Two things that ought to be of interest to the Fortran standard were
discussed at the recent meeting of IFIP Working Group 2.5 (Numerical
Software).

1. The dot product is an ubiquitous operation in mathematically-related
problems, not just in library modules.  Floating-point arithmetic is not
associative.  The dot product can be arbitrarily badly conditioned.  The
numerical software community would like to have either an exact dot
product or a correctly-rounded dot product.  Using a super-accumulator
as originally described by Kulisch, the exact dot product can be
computed as fast as operands can be fetched.  IBM implemented the exact
dot product in hardware for the 370, in an option called ACRITH.
Kulisch and his students implemented the exact dot product on a PCI
card.  Demmel and his students implemented the exact dot product on a
PCI card.  Both Kulisch and Demmel observed that the PCI card computed
an exact dot product six times faster than a double-precision floating
point method using a Pentium.

Computing a correctly-rounded dot product is possible using conventional
floating point arithmetic, at a cost of up to six times the cost of the
obvious method.  It is difficult for users to implement it because
processors sometimes do not respect parentheses.  For example, a
compensated-summation loop might be written

  sum = 0.0; comp = 0.0
  do k = 1, 10
    oldsum = sum
    comp = comp + term(k)
    sum = comp + oldsum
1   comp = ( oldsum - sum ) + comp
  end do
  sum = sum + comp ! The final compensated result

but a too-clever optimizer might realize that statement 1 is a clever
way to compute comm = 0, and therefore scrub out all appearances of
comp.  (Siegfried Rump's correctly-rounded dot product algorithm uses
similar methods).

It would be useful to have an optional logical argument to DOT_PRODUCT
to request a correctly-rounded dot product.  Under the covers, the
processor could compute this using either a Kulisch super accumulator,
or (e.g.) Siegfried Rump's method.

It would be useful to have an EXACT_DOT_PRODUCT intrinsic function that
produces a result of a type specified in ISO_Fortran_ENV.  That type
should have type-bound operator(+) and operator(-) operations, that take
either two exact dot-product result objects, or one such object and a
floating-point object, producing an exact dot-product object.  This
object would be a representation of a Kulisch super accumulator.  It
should have a kind type parameter, allowed to have any of the values
allowed for type REAL.  One might hope that eventually there would be
hardware support to compute the exact dot product.  Software simulation
would be very slow.

2. It was observed (again) that parenthesization of matrix products has
a profound impact on performance.  For example, in ABx, where A and B
are NxN matrices and x is an n-vector, (AB)x has N^3 complexity, while
A(Bx) has N^2 complexity.

Determining the optimal parenthesization is a simple dynamic-programming
problem, but producing a general procedure to handle an arbitrary number
of factors is non-trivial for user programs.  It would not be difficult
for a processor to compute and execute the optimal parenthesization if
the MAMTUL intrinsic function allowed an arbitrary number of arguments.

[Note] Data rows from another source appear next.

Relaxed structures from a DFT study of the gas-phase oxidative addition NiCl2 + Si2H6 → Ni(SiH3)2Cl2

They can include metastable forms and fragments. Learned potentials proposed many of the starting structures.

A free molecule (2 Cl, 6 H, 1 Ni and 2 Si atoms, singlet), relaxed in ωB97X-D3(BJ):
11
pbc="F F F"
Ni -0.839 -1.071 0.017
Cl 0.277 -2.117 -1.383
Cl -2.096 -0.211 1.424
Si 0.874 -0.256 1.174
H 1.992 0.084 0.263
H 0.582 0.892 2.05
H 1.154 -1.495 1.939
Si -0.477 0.764 -1.183
H -1.756 0.721 -1.931
H 0.696 0.74 -2.073
H -0.407 1.95 -0.297

Relaxed point defects in GaTiOsIr (F-43m)

Each is one defect in a periodic cell, named by the atoms that it adds and removes. Nearby atoms may have rearranged, and its site needn't be the most stable one. Unless it was free, the lattice is the bulk crystal's, which may come from another functional.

One might hope that products involving the transpose of a matrix would
be noticed by a processor, and optimized so as not to produce the
transpose as a separate object.  For example, MATMUL(TRANSPOSE(A),B)
ought not to create a representation of TRANSPOSE(A); rather, it ought
to do the multiplication differently.  xGEMM (or xGEMV) can do this, so
if MATMUL simply uses xGEMM under the covers, there should be no
representation of TRANSPOSE(A).  This should not be part of normative
text; rather it ought to be  quality-of-implementation issue, perhaps
mentioned in a note, or Annex C.

Neither one of these seems to be a large project.